The union has contributed far more to Democrats than to the Republicans over the past 25 years, but that has changed so far in 2015, according to the Center for Responsive Politics.

LIUNA spent nearly $5 million on the 2012 elections to help Obama’s reelection. The union gave $750,000 to Obama reelection super PAC, Priorities USA. It contributed $1.1 million to House Democratic candidates, compared to less than $200,000 to GOP candidates. It gave nearly $100,000 on Senate races with all of that money going to Democrats.

The union was just as dedicated to helping elect Democrats in 2014, even as billionaire and green energy investor Tom Steyer pushed the party to the left on environmental issues. Its PAC sent $760,000 to liberal super PACs Senate Majority PAC and House Majority PAC, while contributing $1.5 million to Democratic campaigns and about $300,000 to Republicans.

Environmental issues have played a large role in the Democratic presidential primary with every single Democrat saying they would oppose the Keystone Pipeline. Hillary Clinton, who endorsed the pipeline as Obama’s secretary of state, flip-flopped on the issue in September.
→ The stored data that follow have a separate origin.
cubic Cr4RuPt (F-43m, cubic); DFT-r2SCAN (remark: metallic, and in good metals electrons carry most of the heat); bulk over shear modulus: 2.07; longitudinal sound speed: 6.39 km/s; transverse sound speed: 3.46 km/s; mean sound speed: 3.86 km/s; Debye temperature: 499 K; minimum lattice thermal conductivity: 1.4 W/(m K)
monoclinic YCrOTe2 (C2/m, monoclinic); DFT-r2SCAN (remark: metallic, and in good metals electrons carry most of the heat); bulk over shear modulus: 2.03; longitudinal sound speed: 4.16 km/s; transverse sound speed: 2.27 km/s; mean sound speed: 2.53 km/s; Debye temperature: 270 K; minimum lattice thermal conductivity: 0.62 W/(m K)
monoclinic Ba4Au3 (C2/m, monoclinic); DFT-r2SCAN (remark: metallic, and in good metals electrons carry most of the heat); bulk over shear modulus: 2.42; longitudinal sound speed: 2.26 km/s; transverse sound speed: 1.16 km/s; mean sound speed: 1.30 km/s; Debye temperature: 111 K; minimum lattice thermal conductivity: 0.21 W/(m K)
orthorhombic ordered Ba0.5Ca0.5PtGa2 (Amm2, orthorhombic); DFT-r2SCAN (remark: metallic, and in good metals electrons carry most of the heat); bulk over shear modulus: 2.43; longitudinal sound speed: 3.48 km/s; transverse sound speed: 1.79 km/s; mean sound speed: 2.01 km/s; Debye temperature: 214 K; minimum lattice thermal conductivity: 0.50 W/(m K)
monoclinic CuZnF5 (P2_1/c, monoclinic); DFT-r2SCAN; bulk over shear modulus: 2.60; longitudinal sound speed: 4.28 km/s; transverse sound speed: 2.16 km/s; mean sound speed: 2.42 km/s; Debye temperature: 319 K; minimum lattice thermal conductivity: 0.94 W/(m K)
hexagonal Mg5Ag (P-62m, hexagonal); DFT-r2SCAN (remark: metallic, and in good metals electrons carry most of the heat); bulk over shear modulus: 1.50; longitudinal sound speed: 5.40 km/s; transverse sound speed: 3.21 km/s; mean sound speed: 3.55 km/s; Debye temperature: 386 K; minimum lattice thermal conductivity: 0.87 W/(m K)
monoclinic C2H5ClN6PbS (P2_1/c, monoclinic); r2SCAN+rVV10; bulk over shear modulus: 2.82; longitudinal sound speed: 3.36 km/s; transverse sound speed: 1.65 km/s; mean sound speed: 1.85 km/s; Debye temperature: 241 K; minimum lattice thermal conductivity: 0.71 W/(m K)
BaAgF4 (I4/mcm); DFT-r2SCAN; bulk over shear modulus: 3.20; longitudinal sound speed: 3.96 km/s; transverse sound speed: 1.86 km/s; mean sound speed: 2.09 km/s; Debye temperature: 239 K; minimum lattice thermal conductivity: 0.63 W/(m K)
rhombohedral copper(I) chromite (R-3m, rhombohedral); r2SCAN+U; bulk over shear modulus: 2.84; longitudinal sound speed: 6.74 km/s; transverse sound speed: 3.30 km/s; mean sound speed: 3.71 km/s; Debye temperature: 498 K; minimum lattice thermal conductivity: 1.5 W/(m K)
monoclinic Sr2Cu5F14 (C2/c, monoclinic); DFT-r2SCAN; bulk over shear modulus: 5.50; longitudinal sound speed: 4.17 km/s; transverse sound speed: 1.59 km/s; mean sound speed: 1.81 km/s; Debye temperature: 233 K; minimum lattice thermal conductivity: 0.77 W/(m K)
cubic AcMn3Cr4O12 (Im-3, cubic); r2SCAN+U; bulk over shear modulus: 1.89; longitudinal sound speed: 7.56 km/s; transverse sound speed: 4.21 km/s; mean sound speed: 4.69 km/s; Debye temperature: 641 K; minimum lattice thermal conductivity: 1.9 W/(m K)
Ti2Zn3 (I4/mmm); DFT-r2SCAN (remark: metallic, and in good metals electrons carry most of the heat); bulk over shear modulus: 1.65; longitudinal sound speed: 5.63 km/s; transverse sound speed: 3.26 km/s; mean sound speed: 3.62 km/s; Debye temperature: 436 K; minimum lattice thermal conductivity: 1.1 W/(m K)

"I think it is imperative that we look at the Keystone pipeline as what I believe it is—a distraction from important work we have to do on climate change," Clinton said at an Iowa campaign event.

The union may be undergoing a flip-flop of its own. It has donated more than $150,000 to House Republicans thus far in 2015—three times more than the $50,000 it has given Democratic candidates. Senate Democrats have received $17,000 compared to $7,500 for Republicans, but nearly all of those contributions have gone to pro-Keystone lawmakers, according to the Center for Responsive Politics.

The union gave $5,000 each to Florida Senate hopeful Rep. Patrick Murphy, one of a handful of House Democrats to vote for the pipeline, and Colorado Sen. Michael Bennet. Bennet criticized Clinton for refusing to take a stand on the issue in August. It also gave $4,500 to Sens. Jon Tester (D., MT) and Joe Manchin (D., WV), both of whom support the pipeline.

Russ Feingold, who lost his Wisconsin Senate seat in 2010, is the only Democratic candidate for the Senate to receive LIUNA cash and oppose Keystone.

The union’s super PAC, LIUNA Building America, has only made one donation in 2015: a $200,000 contribution to the pro-union Republican super PAC Defending Main Street. In 2014, the union PAC gave Defending Main Street just $50,000, while giving Democratic super PACs $465,000.

Keystone will play a role in shaping Obama’s legacy among workers, according to O’Sullivan.

"We are dismayed and disgusted that the President has once again thrown the members of LIUNA, and other hard-working, blue-collar workers under the bus of his vaunted ‘legacy,’ while doing little or nothing to make a real difference in global climate change.  His actions are shameful," he said.